* [Work task]:
As the answer, set down the lines below from the one containing "Cr in place of one Y atom (CrF54Y17, charge -1, atomic" through the one containing "Y 5.616 2.023 -5.244", exactly and inclusively, and no others.

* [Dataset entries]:
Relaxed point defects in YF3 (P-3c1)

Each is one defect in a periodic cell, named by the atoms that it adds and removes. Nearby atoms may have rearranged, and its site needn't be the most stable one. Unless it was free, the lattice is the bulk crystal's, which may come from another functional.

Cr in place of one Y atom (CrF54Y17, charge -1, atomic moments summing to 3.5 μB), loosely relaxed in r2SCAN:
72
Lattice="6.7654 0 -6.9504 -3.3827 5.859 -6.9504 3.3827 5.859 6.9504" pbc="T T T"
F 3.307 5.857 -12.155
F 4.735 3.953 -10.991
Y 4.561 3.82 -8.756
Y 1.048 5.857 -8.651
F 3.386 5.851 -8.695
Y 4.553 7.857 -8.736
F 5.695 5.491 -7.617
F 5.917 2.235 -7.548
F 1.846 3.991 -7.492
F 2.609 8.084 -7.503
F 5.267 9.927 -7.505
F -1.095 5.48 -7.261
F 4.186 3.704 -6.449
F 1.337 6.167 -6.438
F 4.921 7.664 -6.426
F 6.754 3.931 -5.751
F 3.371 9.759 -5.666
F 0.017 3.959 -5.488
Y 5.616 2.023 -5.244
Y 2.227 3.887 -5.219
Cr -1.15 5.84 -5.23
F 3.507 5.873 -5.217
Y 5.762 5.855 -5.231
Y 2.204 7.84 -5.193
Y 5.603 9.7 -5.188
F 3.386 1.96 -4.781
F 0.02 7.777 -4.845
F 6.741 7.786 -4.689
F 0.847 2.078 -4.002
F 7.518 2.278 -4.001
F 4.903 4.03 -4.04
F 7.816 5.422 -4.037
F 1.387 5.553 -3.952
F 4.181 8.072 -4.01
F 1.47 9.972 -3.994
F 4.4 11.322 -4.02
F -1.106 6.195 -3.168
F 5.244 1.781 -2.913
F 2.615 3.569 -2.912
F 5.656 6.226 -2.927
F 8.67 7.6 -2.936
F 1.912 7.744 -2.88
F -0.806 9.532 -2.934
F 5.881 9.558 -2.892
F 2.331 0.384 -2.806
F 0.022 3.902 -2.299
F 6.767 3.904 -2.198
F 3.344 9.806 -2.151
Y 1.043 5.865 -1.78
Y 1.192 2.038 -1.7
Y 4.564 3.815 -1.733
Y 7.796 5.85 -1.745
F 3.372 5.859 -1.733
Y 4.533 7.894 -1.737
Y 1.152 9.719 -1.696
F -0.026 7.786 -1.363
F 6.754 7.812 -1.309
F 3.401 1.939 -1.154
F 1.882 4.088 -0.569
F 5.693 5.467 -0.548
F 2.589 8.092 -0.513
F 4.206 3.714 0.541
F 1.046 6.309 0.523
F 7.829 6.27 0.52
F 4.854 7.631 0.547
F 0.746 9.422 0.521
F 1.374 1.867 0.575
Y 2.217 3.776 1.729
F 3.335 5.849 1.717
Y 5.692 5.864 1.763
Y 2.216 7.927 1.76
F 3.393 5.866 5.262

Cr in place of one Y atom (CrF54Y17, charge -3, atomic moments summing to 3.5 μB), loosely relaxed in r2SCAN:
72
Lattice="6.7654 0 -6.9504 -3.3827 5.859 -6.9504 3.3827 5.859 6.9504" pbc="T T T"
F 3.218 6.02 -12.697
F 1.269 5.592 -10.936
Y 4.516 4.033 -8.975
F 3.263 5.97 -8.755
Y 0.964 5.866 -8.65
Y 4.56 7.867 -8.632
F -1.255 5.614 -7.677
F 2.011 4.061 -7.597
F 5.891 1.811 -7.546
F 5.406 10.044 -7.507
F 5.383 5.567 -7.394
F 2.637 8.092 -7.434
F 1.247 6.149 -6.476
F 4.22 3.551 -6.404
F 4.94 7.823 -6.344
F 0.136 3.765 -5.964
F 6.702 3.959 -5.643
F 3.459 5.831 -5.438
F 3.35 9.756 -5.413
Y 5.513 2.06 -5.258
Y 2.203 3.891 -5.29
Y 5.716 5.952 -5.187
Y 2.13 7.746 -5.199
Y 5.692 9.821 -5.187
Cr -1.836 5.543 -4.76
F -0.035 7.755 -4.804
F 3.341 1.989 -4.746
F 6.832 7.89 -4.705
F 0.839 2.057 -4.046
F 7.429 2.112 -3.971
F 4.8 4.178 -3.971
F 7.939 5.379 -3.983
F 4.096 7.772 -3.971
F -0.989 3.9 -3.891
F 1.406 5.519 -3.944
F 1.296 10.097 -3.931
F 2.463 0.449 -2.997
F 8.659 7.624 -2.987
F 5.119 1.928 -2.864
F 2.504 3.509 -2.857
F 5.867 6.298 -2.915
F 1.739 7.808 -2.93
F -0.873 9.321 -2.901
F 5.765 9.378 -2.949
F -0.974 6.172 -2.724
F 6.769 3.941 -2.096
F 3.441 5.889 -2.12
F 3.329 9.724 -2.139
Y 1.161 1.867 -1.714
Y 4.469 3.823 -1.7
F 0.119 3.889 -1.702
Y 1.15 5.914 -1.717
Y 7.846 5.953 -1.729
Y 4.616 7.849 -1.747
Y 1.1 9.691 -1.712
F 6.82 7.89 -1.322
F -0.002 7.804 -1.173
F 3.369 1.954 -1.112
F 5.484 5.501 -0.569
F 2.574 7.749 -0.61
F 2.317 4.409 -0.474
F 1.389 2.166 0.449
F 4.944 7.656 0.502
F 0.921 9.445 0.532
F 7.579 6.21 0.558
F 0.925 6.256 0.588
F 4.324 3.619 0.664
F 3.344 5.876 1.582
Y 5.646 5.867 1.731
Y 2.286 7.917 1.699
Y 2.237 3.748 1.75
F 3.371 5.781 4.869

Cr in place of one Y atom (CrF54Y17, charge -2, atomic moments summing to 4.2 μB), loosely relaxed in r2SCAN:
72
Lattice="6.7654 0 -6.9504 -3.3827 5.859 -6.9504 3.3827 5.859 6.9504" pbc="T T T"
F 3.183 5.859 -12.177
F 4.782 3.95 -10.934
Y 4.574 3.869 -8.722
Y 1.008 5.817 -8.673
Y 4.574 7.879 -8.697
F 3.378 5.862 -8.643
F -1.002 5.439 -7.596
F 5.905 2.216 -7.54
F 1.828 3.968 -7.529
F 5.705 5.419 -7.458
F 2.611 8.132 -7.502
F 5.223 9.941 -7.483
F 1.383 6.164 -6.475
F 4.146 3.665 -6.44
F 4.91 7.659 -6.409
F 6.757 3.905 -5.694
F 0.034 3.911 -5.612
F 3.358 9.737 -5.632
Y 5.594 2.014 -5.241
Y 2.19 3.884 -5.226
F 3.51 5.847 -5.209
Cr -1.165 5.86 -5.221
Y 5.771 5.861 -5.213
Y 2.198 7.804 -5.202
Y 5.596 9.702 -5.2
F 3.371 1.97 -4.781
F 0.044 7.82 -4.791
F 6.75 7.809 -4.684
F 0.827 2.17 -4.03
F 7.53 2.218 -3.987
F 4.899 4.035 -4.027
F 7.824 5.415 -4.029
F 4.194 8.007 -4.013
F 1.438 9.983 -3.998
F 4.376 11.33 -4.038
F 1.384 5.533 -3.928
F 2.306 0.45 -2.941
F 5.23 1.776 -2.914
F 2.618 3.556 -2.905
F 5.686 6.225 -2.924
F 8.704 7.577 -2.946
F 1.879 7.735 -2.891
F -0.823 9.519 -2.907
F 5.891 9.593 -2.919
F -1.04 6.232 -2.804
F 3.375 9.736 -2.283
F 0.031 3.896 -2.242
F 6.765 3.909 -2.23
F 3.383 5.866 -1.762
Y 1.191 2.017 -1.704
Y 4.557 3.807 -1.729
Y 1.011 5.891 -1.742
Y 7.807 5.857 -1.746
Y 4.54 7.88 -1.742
---
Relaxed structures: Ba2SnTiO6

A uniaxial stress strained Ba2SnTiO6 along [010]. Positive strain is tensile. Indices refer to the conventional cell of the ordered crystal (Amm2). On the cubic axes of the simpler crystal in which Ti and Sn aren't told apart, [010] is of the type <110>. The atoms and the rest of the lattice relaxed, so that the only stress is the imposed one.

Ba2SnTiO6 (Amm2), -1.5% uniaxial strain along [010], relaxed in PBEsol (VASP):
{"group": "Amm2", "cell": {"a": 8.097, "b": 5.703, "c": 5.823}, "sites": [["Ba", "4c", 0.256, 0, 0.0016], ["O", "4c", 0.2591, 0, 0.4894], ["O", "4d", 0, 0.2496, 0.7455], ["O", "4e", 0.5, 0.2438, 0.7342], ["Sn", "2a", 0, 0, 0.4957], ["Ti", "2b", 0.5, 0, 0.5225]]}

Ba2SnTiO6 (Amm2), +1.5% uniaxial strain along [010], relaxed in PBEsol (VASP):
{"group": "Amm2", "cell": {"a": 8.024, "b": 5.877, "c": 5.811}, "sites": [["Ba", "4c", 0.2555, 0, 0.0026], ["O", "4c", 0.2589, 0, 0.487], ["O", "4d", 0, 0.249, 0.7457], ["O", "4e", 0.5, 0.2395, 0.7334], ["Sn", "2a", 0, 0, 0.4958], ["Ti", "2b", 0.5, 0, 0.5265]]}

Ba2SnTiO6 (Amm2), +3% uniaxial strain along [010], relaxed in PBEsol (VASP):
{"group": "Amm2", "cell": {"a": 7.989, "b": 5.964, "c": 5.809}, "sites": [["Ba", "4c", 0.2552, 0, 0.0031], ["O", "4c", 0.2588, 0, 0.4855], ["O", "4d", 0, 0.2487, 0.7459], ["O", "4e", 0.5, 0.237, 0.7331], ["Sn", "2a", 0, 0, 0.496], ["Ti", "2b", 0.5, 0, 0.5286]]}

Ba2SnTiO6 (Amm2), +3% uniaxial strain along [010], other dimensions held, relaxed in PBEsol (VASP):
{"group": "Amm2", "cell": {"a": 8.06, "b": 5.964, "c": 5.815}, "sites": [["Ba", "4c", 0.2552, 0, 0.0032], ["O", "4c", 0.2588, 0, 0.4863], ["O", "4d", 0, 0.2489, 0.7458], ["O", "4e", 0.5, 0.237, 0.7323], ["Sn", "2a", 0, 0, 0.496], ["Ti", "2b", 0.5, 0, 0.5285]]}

* [Exercise result]:
Cr in place of one Y atom (CrF54Y17, charge -1, atomic moments summing to 3.5 μB), loosely relaxed in r2SCAN:
72
Lattice="6.7654 0 -6.9504 -3.3827 5.859 -6.9504 3.3827 5.859 6.9504" pbc="T T T"
F 3.307 5.857 -12.155
F 4.735 3.953 -10.991
Y 4.561 3.82 -8.756
Y 1.048 5.857 -8.651
F 3.386 5.851 -8.695
Y 4.553 7.857 -8.736
F 5.695 5.491 -7.617
F 5.917 2.235 -7.548
F 1.846 3.991 -7.492
F 2.609 8.084 -7.503
F 5.267 9.927 -7.505
F -1.095 5.48 -7.261
F 4.186 3.704 -6.449
F 1.337 6.167 -6.438
F 4.921 7.664 -6.426
F 6.754 3.931 -5.751
F 3.371 9.759 -5.666
F 0.017 3.959 -5.488
Y 5.616 2.023 -5.244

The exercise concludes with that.